•Set up policy monitoring team now –Bishop Alawode

From Oluseye Ojo, Ibadan

Related News

National President of Christian Association of Nigeria (CAN), Rev. Samson Ayokunle, has insisted that the new national curriculum on education, released by National Educational Research and Development Council (NERDC) is time bomb that is not only against the Christians, but also, Muslims.
Rev. Ayokunle argued that the curriculum is more against Christians and warned that all anti-Christian clauses in the curriculum must be expunged by the Federal Government because it is capable of setting the country on fire.
Ayokunle, who is also the national president of Nigerian Baptist Convention (NBC), spoke with Daily Sun, on the first day of a three-day conference, organised by Fuel the Fire Ministers’ Network (Covenant Alliance) in Ibadan.
President of the ministry, Bishop Olumakinde Samuel Alawode, urged CAN to have an arm that would monitor policies of government at all levels to ensure that anti-Christian clauses are not allowed in the policies, instead of advocating their removal after the policies have been formulated.
Regardless, the CAN president stated that the booklet which NERDC brought out for year one to nine – primary school up to junior secondary school as national curriculum, is not only against Christians, it is also against Muslims because they have reduced the teaching of those two subjects – Christian Religious Knowledge (CRK) and Islamic Religious Knowledge  (IRK), and merged them into one.
“Is it now that we are having more violence, when we need to teach people more about the love of God, the love for one another and the need for peaceful co-existence, which the religions teach that you will now be de-emphasising the moral teachings of the religions and merge them into one.
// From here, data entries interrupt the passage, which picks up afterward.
Q: What does ML-r2SCAN give for a neutral La vacancy in LaW2Sn in R-3m (La-rich)?
A: The energy of formation is 2.88 eV.

Q: What does ML-r²SCAN+rVV10 give for a neutral Si vacancy (VSi) in Na$_{6}$Si$_{21}$B$_{26}$As$_{24}$ in No. 198 (Si-rich chemical potentials)?
A: The energy of formation is 1.69 eV.

Task: estimate the ML-r2SCAN result for a neutral Se vacancy in Cu2ZnSnTe3Se in P1 (Se-rich).
Answer: energy of formation 2.19 eV

Q: What does ML-r2SCAN give for a neutral Sc vacancy in Sc4Pt3Cu in P4/mmm (Sc-rich)?
A: The energy of formation is 2.30 eV.

Task: estimate the ML-r2SCAN result for a neutral S vacancy (Vac$_{S}$) in Be$_{4}$V$_{6}$N$_{12}$S in No. 217 (S-rich chemical potentials).
Answer: energy of formation 4.18 eV

Task: estimate the ML-r²SCAN+rVV10 result for a neutral Ba vacancy (VBa) in Ba$_{5}$HfN$_{5}$ in No. 2 (Ba-rich chemical potentials).
Answer: energy of formation 3.19 eV

Q: What does ML-r²SCAN+rVV10 give for a neutral S vacancy (VS) in Rb$_{2}$Ge$_{2}$S$_{5}$ in No. 15 (S-rich chemical potentials)?
A: The energy of formation is 1.19 eV.

Q: What does ML-r2SCAN give for a neutral Cr vacancy (VCr) in LiCrSnS$_{4}$ in No. 74 (Cr-rich chemical potentials)?
A: The energy of formation is 5.85 eV.

Task: estimate the ML-r2SCAN result for a neutral N vacancy (VN) in Sr$_{2}$ZnTiN$_{3}$ in No. 194 (N-rich chemical potentials).
Answer: energy of formation 2.54 eV

Q: What does ML-r2SCAN give for a neutral Ge vacancy (VGe) in Ca$_{2}$PdGe$_{3}$ in No. 191 (Ge-rich chemical potentials)?
A: The energy of formation is 1.97 eV.

Task: estimate the ML-r2SCAN result for a neutral In vacancy (VIn) in Ti$_{5}$In$_{4}$ in No. 92 (In-rich chemical potentials).
Answer: energy of formation 2.01 eV

Q: What does ML-r2SCAN give for a neutral S vacancy (VS) in Cu$_{2}$BeGeS$_{4}$ in No. 121 (S-rich chemical potentials)?
A: The energy of formation is 2.20 eV.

# Output of a DFT surrogate for real and hypothetical materials (not first-principles results)

amorphous S94La6 oxide by ML-HSE06 (remark: a learned potential made the glass) -> predicted E_gap (incl. tail states) 5.32 eV
As₉Ge₆Te₄₆Se₃₉ glass by ML-r²SCAN+D3 (remark: a learned potential made the glass) -> predicted gap without tail states 1.15 eV
amorphous Ti50As50 oxynitride with 24% N by ML-r2SCAN (remark: a learned potential made the glass) -> predicted E_gap (incl. tail states) 2.04 eV
amorphous Ti63Ge37 oxide by ML-HSE06 (remark: a learned potential made the glass) -> predicted E_gap (incl. tail states) 4.15 eV
amorphous Ge18Si8Se74 by ML-HSE06 (remark: a learned potential made the glass) -> predicted gap without tail states 2.45 eV
Sb₁₅Si₈Se₅₉S₁₈ glass by ML-HSE06 (remark: a learned potential made the glass) -> predicted gap without tail states 1.96 eV
47.1La₂O₃–45.6SiO₂–7.4TiO₂ glass (mol%) by ML-HSE06 (remark: a learned potential made the glass) -> predicted E_gap (incl. tail states) 5.22 eV
As₂₁Si₁₀Te₅₈Se₁₁ glass by ML-HSE06 (remark: a learned potential made the glass) -> predicted gap without tail states 1.52 eV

Estimates from a network trained on simulations for possibly hypothetical materials (not calculations).

Within ML-r2SCAN, orthorhombic Zr4Ni3Rh (space group Pmm2, orthorhombic) is found to have a lowest plasmon of 15 eV.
# Values estimated by a neural network for real and hypothetical materials

With ML-r2SCAN+rVV10, we obtain for amorphous B48Ge31Hf21 oxide (remark: a learned potential made the glass) a Young's modulus of 56 GPa. With ML-r2SCAN+rVV10, we obtain for a-In$_{17}$Sb$_{24}$Se$_{42}$S$_{17}$ (at.%) (remark: a learned potential made the glass) a Young's modulus of 26.2 GPa. With ML-r2SCAN+rVV10, we obtain for amorphous Al55Nb20Hf20Si5 oxide (remark: a learned potential made the glass) a Young's modulus of 133 GPa. With ML-r2SCAN+rVV10, we obtain for amorphous Fe75Lu25 oxynitride with 6% N (remark: a learned potential made the glass) a Young's modulus of 104 GPa.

Learned estimates of DFT results for known or invented materials:

compound; space group; theory; remark; result
trigonal BaMg₂Bi₂(0001)/cubic InP(100); -; ML-r2SCAN+rVV10; this method failed a lab check; work of separation 1.15 J/m²
Rb3La3USe8; R-3m; ML-r2SCAN+rVV10; -; shear modulus G 17.2 GPa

Q: What does ML-r2SCAN with hybrid band edges give for the amorphous Al₀.₇B₀.₃N/Si interface (remark: a learned potential made the glass; this method failed a lab check)?
A: The electron barrier from the semiconductor into the insulator is 1.3 eV.

Q: What does ML-r2SCAN+U give for BaCuF₆Li in P312, #149 (absolute temperature 300 K)?
A: The isotopically pure lattice thermal conductivity is 1.7 W m⁻¹ K⁻¹.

AsBi is characterized by an ML-estimated total thermal conductivity of 4.89 W/(m K).
Specification: ML-estimated thermal conductivity κ of LaV4Sb12, 3.76 W/(m K)
Mg4Ru3, ML-estimated formation enthalpy: -0.09 eV/atom (RT)
Among its properties, Cs2CuBr3 has an ML-estimated compression modulus of 11 gigapascals.
The ML-estimated formation energy of KSn3AuF16 is -2.4 eV/atom (room temperature).
The ML-estimated work function of RbHg2Se3 is roughly 4.37 eV.
LiSb4F13    ML-estimated highest phonon frequency    669 cm-1
For the model, Fe11GdTi (No. 139) gets an ML-estimated lattice constant a of 7.6 ångströms.
Right, the ML-estimated fundamental gap of BaBeSe0.6S0.4O is 4.62 electronvolts.
Right, the ML-estimated elastic constant C44 of Fe0.21Pd0.79 is 86 gigapascals.
Fe2Ge2O7 sample notes — ML-estimated C44 should be 68 GPa.
Assume the ML-estimated band gap E_g of Ga0.97In0.03Se is 2.14 electronvolts.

Properties predicted by machine learning for known or invented materials (not calculations):

ML-r2SCAN shifted to the HSE06 gap run on CuMgSi₂O₆ (Pbca) finished: Abbe number = 51
ML-r²SCAN run on PaRbCs₂O₄ (P2/m) finished: transverse sound speed = 1.9 km/s
ML-r2SCAN+rVV10 run on GaLaBaTeS₂ (Cmcm) finished: formation energy with spin-orbit coupling = -1.8 eV/atom
ML-r²SCAN run on AlCo₄Mn₃ (I4/mmm) finished: vibrational free energy (600 K) = -87 meV/atom
ML-r²SCAN run on WSc₆Y₅Nd₃O₂₄ (Ibca) finished: Debye temperature = 544 K
ML-r²SCAN run on Mg₂Ir₉Rh (P4/mmm) finished: largest spin moment within a sphere = 0.5 μB
ML-r²SCAN run on Pd₂RuZr₂ (I4/mmm) finished: lowest plasmon = 11 eV
ML-r²SCAN run on Na₂BaO₄H₄ (P2₁/c) finished: distance to the next conduction band = 1.1 eV
ML-r²SCAN run on Pt₂Co₂YB₄ (P4₂mc) finished: net magnetic moment = 0.00 μB per atom
ML-r2SCAN+rVV10 run on P₁₈H₁₆Br₂N₄ (P2₁/c) finished: distance to the next conduction band = 0.0 eV
ML-r²SCAN run on Sr₇Al₄Fe₅P₇Pt₂₁ (Immm) finished: widest phonon gap = 70 cm-1
ML-r²SCAN run on TaK₃TeO₇ (P2₁/m) finished: vibrational free energy (200 K) = 45 meV/atom
ML-r²SCAN run on InNaP₄O₁₂ (P2₁/c) finished: volume = 13 Å³ per atom
ML-r2SCAN+rVV10 run on PdSrGaGe (R3m) finished: interband ε2 (3 eV) = 6.8
ML-HSE run on K₂Rb₃IO₆ (C2/m) finished: estimated least direct gap with spin-orbit coupling = 3.6 eV
ML-r²SCAN run on Ag₃Ni₂Co₃ (C2/m) finished: states at Fermi level with spin-orbit coupling = 0.63 per eV per atom
ML-r²SCAN run on Cr2Ir3Zn (P4/mmm) finished: interband ε2 (1.25 eV) = 45
ML-HSE run on TiMg₃BaN₄ (I4₁/a) finished: estimated least direct gap = 3.7 eV
ML-r²SCAN run on TcRaH₉ (P6₃/mmc) finished: hole mass (along c) = 1.0 m_e
ML-r2SCAN+rVV10 shifted to the HSE06 gap run on Ga₄Ba₇Se₁₃ (C2/c) finished: refractive index at long wavelengths = 2.4
ML-HSE run on Rb2Cr2O7 (C2/c) finished: reflectance below the gap = 0.059
ML-r²SCAN run on Zn₃Ni₃Ta₂ (Pmmm) finished: sunlight absorbed by an opaque piece = 41 %
ML-r2SCAN+rVV10 run on R-3c NdAlO3(01-12) on Pbcn Al2O3(100) finished: interface dipole = -1.4 eV
ML-r²SCAN run on Rh₃Y (Pm-3m), (100) surface plane finished: tensile surface stress averaged over directions = 1.3 N/m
Estimates, from a fitted model

# ML-estimated volume per atom [Å³]; ML-estimated melting point [kelvins]; ML-estimated enthalpy of formation ΔH_f [eV atom⁻¹]; ML-estimated Debye temperature [K]; ML-estimated hardness [gigapascals]
NiGa4ZnO8, 10.34 1965 -2.1 540 10.8
Ge3Se4, 25.6 767 -0.30 190 1.14
Rh17Ge4, 13.92 1663 -0.20 350 4.12
NaTeO3, 13.08 1109 -1.5 370 3.39
Te4GeH20C, 14.36 333 0.06 170 0.96
NiCu2P2O6, 11.41 1142 -1.8 400 5.9
Au3AlCs8O4, 31.9 864 -1.1 120 1.34
CrH3 (chromium trihydride) (space group Pm-3n), 6.56 802 0.09 670 5.9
* BaIn2O4 (P2_1/m, no. 11), Mg_In defect, in the growth regime where the defect forms most readily: ML-r2SCAN with HSE06 band edges (remark: further charges may be stable) midgap formation energy 0.50 eV
* trigonal MgAl2C2(0001) on top of cubic K3OI(100): ML-r2SCAN+rVV10 (remark: this method failed a lab check) interfacial work of separation 0.98 J/m^2
* a-MgGaOxNy (Mg:Ga = 62:38, O:N = 88:12): ML-r2SCAN (remark: a learned potential made the glass) ΔE_form -2.30 eV per atom
* YSn3 on ZnO(10-10): ML-r2SCAN with HSE06 band edges (remark: this method failed a lab check) electron Schottky barrier -0.23 eV
* IrSr9Si8 (P2_1, no. 4): ML-r2SCAN ΔE_f -0.54 eV per atom
* a-Hf0.78Te0.16Sr0.06O1.94: ML-r2SCAN (remark: a learned potential made the glass) low-frequency dielectric constant 17.9
* TaIr deposited on AlGaN2(10-10): ML-r2SCAN with HSE06 band edges (remark: this method failed a lab check) electron Schottky barrier 1.73 eV
* In2Fe3Ru (R-3m, no. 166): ML-r2SCAN estimated band-gap energy 0.00 eV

Estimates from a network trained on simulations for real and hypothetical materials (not calculations):

When an amorphous SiO2/HfO2 gate stack with 10.9×10¹⁴ cations/cm² in its TbO_x dipole layer is calculated with ML-r2SCAN (remark: a learned potential made the glass; this method failed a lab check; the HfO2 is largely crystalline), the threshold voltage shift ΔV_th is -0.41 V. We ran ML-r2SCAN on a-SiO2/(Ca,Sn)O_x/a-HfO2 (Ca:Sn = 75:25 in the interlayer) (remark: a learned potential made the glass; this method failed a lab check; the HfO2 is largely crystalline) and found that its threshold voltage shift ΔV_th is -0.69 V.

Pa2In3IBr2Cl12 [P4/mmm] was studied in ML-r2SCAN + SOC, where its spin splitting of the valence band equals 0.0 meV.

BaCaLa2O5 [P-3] was studied in ML-r2SCAN + SOC, where its spin splitting of the valence band equals 0.0 meV.

Cs5K12H3I10Br4 [C2/m] was studied in ML-r2SCAN + SOC, where its spin splitting of the valence band equals 0.0 meV.

Within ML-r2SCAN + SOC, CdCuF4 [P-43m] is found to have a spin splitting of the valence band of 0.0 meV.

YPaN2Se [I4mm] was studied in ML-r2SCAN + SOC, where its spin splitting of the valence band equals 0.0 meV.

Within ML-r2SCAN + SOC, InGa2AlTe6 [C2/c] is found to have a spin splitting of the valence band of 0.0 meV.

Within ML-r2SCAN + SOC, LaH2Cl [P2/m] is found to have a spin splitting of the valence band of 0.0 meV.

Rb2ThTe3 [C2/m] was studied in ML-r2SCAN + SOC, where its spin splitting of the valence band equals 0.0 meV.

K2Hg3Sn2S8 [P-1] was studied in ML-r2SCAN + SOC, where its spin splitting of the valence band equals 0.0 meV.

Sr2CdCrO6 [Fm-3m] was studied in ML-r2SCAN + SOC, where its spin splitting of the valence band equals 0.0 meV.

HfRh3O6 [R-3] was studied in ML-r2SCAN + SOC, where its spin splitting of the valence band equals 0.0 meV.

Within ML-r2SCAN + SOC, La(BH4)3 [Fm-3c] is found to have a spin splitting of the valence band of 0.0 meV.

Tl4OSe [P21/m] was studied in ML-r2SCAN + SOC, where its spin splitting of the valence band equals 0.0 meV.

InY2N3 [Cc] was studied in ML-r2SCAN + SOC, where its spin splitting of the valence band equals 0.1 meV.

Within ML-r2SCAN + SOC, BaGeSe2 [Pmc21] is found to have a spin splitting of the valence band of 23.0 meV.

Cs8AlZn3Bi2Sb9 [P1] was studied in ML-r2SCAN + SOC, where its spin splitting of the valence band equals 32.0 meV.

Within ML-r2SCAN + SOC, Cs6K5InBr12 [C2] is found to have a spin splitting of the valence band of 0.6 meV.

Within ML-r2SCAN + SOC, RbHfF5 [P1] is found to have a spin splitting of the valence band of 4.7 meV.

NaH2Cl3 [P21/m] was studied in ML-r2SCAN + SOC, where its spin splitting of the valence band equals 0.0 meV.

CsBiCaTe3 [P21/m] was studied in ML-r2SCAN + SOC, where its spin splitting of the valence band equals 0.0 meV.

Within ML-r2SCAN + SOC, Rb7PaI6Br5 [C2] is found to have a spin splitting of the valence band of 2.3 meV.

Ca3SrS4 [Cmmm] was studied in ML-r2SCAN + SOC, where its spin splitting of the valence band equals 0.0 meV.

Within ML-r2SCAN + SOC, ZrTe20Br6O39 [P-3m1] is found to have a spin splitting of the valence band of 0.0 meV.

LiLa4AgO8 [Cmmm] was studied in ML-r2SCAN + SOC, where its spin splitting of the valence band equals 0.0 meV.

Within ML-r2SCAN + SOC, CsRb2K3F6 [C2/m] is found to have a spin splitting of the valence band of 0.0 meV.

RaSrHfSnO6 [F-43m] was studied in ML-r2SCAN + SOC, where its spin splitting of the valence band equals 0.0 meV.

Within ML-r2SCAN + SOC, C8H18Pa2S4 [P1] is found to have a spin splitting of the valence band of 18.9 meV.

InAl2N3 [Cmc21] was studied in ML-r2SCAN + SOC, where its spin splitting of the valence band equals 0.2 meV.

C12H44Cl4O16P4 [P-1] was studied in ML-r2SCAN + SOC, where its spin splitting of the valence band equals 0.0 meV.

Within ML-r2SCAN + SOC, Cs2NbVCu2Ag2Te8 [Ama2] is found to have a spin splitting of the valence band of 6.5 meV.

Within ML-r2SCAN + SOC, RaLaBiO4 [Imma] is found to have a spin splitting of the valence band of 0.0 meV.

Within ML-r2SCAN + SOC, Ra8Hg4S9O3 [P-1] is found to have a spin splitting of the valence band of 0.0 meV.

That will not take us anywhere. Then, all the clauses in that curriculum, which is antagonistic to the tenets of another major religion should never appear in national curriculum. It will not do us any good. So, this is what we are saying and we are telling the government, that curriculum must be repealed, it must be scrapped, it is of no use, it is irrelevant, it is an ill-wind that blows no one any good.”
Addressing Christian ministers drawn from all over the country, and two other countries, Ayokunle said: “We have started suspecting that there are some policies in Nigeria that we must not allow, otherwise, we would live no future of faith for our children, we would not be able to hand over the legacy of knowing God through Christ that our parents handed over to us. One of them is the one that I am presently fighting with the rest of the team on the obnoxious national curriculum on education; that curriculum is going to be scrapped in the mighty name of Jesus, especially the one that has to do with year one to nine, which is from primary school to junior secondary school.
“We have some clauses there that will set the nation on fire. It should not appear on national curriculum, where one religion will be teaching children that ‘Jesus Christ did not die on the cross, he did not rise from the dead’ and so on. The teachings are very provocative that will make school pupils to be boxing one another. If you want to teach that  in your privacy, go and teach it. But never in the national curriculum.
“Also, we are resisting with everything within us the attempt to reduce the status of religious teachings, the attempt to merge Christianity, Islamic studies, civil education together and call it Religious and National Values, is totally rejected.